• **WORK TO COMPLETE**:
Go over the entries below line by line, copying each one that contains the word "wave".

··· THE RECORDS

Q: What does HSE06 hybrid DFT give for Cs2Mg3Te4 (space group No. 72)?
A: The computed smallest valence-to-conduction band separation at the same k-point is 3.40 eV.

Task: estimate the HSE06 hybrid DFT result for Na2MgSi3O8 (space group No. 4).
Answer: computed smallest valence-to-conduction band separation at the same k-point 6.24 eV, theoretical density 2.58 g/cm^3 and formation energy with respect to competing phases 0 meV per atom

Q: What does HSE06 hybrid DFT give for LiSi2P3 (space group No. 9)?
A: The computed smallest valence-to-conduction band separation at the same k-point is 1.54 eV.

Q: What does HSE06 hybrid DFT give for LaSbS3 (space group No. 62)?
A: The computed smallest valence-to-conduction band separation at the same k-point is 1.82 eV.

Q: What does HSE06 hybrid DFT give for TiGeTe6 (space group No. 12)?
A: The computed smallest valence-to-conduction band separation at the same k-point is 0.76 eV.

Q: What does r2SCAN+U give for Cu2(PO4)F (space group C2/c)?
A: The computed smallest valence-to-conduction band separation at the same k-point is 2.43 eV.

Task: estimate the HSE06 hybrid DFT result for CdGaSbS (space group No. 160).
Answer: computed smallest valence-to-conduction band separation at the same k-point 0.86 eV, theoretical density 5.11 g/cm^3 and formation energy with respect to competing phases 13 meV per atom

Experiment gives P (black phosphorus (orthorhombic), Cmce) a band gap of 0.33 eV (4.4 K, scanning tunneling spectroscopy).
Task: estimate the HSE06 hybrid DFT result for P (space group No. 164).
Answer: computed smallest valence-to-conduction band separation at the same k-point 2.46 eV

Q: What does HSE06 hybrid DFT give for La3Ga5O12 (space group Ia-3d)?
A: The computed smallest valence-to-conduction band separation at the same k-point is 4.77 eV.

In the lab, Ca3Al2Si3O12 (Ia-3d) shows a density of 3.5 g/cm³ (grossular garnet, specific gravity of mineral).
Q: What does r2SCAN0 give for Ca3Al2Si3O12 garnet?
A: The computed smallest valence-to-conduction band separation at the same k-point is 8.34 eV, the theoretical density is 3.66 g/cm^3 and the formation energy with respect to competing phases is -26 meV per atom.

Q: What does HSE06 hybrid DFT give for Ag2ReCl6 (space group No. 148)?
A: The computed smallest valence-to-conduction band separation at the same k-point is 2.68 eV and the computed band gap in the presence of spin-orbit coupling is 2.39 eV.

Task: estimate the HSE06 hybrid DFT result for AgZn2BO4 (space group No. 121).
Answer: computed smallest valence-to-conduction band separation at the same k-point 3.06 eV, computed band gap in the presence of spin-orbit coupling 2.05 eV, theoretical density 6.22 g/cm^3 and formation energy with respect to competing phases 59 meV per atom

······
··· THE RECORDS

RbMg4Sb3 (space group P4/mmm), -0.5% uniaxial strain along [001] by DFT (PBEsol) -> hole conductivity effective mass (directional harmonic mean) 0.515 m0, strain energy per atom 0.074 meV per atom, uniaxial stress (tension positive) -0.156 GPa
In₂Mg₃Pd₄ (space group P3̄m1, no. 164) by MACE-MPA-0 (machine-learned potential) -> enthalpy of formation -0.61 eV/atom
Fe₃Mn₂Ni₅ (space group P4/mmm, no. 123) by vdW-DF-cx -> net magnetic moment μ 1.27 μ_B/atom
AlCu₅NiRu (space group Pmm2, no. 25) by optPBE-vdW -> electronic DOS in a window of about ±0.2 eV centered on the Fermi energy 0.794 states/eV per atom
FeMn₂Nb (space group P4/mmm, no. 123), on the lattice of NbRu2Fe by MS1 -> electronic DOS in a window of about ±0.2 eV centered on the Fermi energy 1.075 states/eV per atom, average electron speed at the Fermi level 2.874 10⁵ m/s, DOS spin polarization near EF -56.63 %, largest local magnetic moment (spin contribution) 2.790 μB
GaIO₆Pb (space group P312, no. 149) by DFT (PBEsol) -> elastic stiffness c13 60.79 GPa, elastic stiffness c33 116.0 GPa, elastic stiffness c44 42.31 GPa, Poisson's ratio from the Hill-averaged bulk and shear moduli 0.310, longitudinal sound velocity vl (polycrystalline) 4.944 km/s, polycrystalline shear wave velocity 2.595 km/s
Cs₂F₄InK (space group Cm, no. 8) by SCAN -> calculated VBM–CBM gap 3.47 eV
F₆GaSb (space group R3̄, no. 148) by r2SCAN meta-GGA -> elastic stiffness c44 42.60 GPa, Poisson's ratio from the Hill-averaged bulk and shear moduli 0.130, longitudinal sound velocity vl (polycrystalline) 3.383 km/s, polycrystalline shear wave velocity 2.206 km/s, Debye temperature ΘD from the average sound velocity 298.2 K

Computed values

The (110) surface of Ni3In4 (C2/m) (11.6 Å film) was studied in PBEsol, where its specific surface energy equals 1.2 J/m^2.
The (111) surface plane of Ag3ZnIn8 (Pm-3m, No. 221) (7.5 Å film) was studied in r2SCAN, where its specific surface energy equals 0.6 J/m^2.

······
··· THE RECORDS

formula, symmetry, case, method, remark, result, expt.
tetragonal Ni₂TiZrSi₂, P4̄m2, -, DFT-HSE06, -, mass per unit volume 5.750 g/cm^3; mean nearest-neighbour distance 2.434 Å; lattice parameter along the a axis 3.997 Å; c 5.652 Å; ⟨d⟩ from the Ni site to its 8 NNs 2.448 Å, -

······

• **ANSWER SPACE**:
GaIO₆Pb (space group P312, no. 149) by DFT (PBEsol) -> elastic stiffness c13 60.79 GPa, elastic stiffness c33 116.0 GPa, elastic stiffness c44 42.31 GPa, Poisson's ratio from the Hill-averaged bulk and shear moduli 0.310, longitudinal sound velocity vl (polycrystalline) 4.944 km/s, polycrystalline shear wave velocity 2.595 km/s
F₆GaSb (space group R3̄, no. 148) by r2SCAN meta-GGA -> elastic stiffness c44 42.60 GPa, Poisson's ratio from the Hill-averaged bulk and shear moduli 0.130, longitudinal sound velocity vl (polycrystalline) 3.383 km/s, polycrystalline shear wave velocity 2.206 km/s, Debye temperature ΘD from the average sound velocity 298.2 K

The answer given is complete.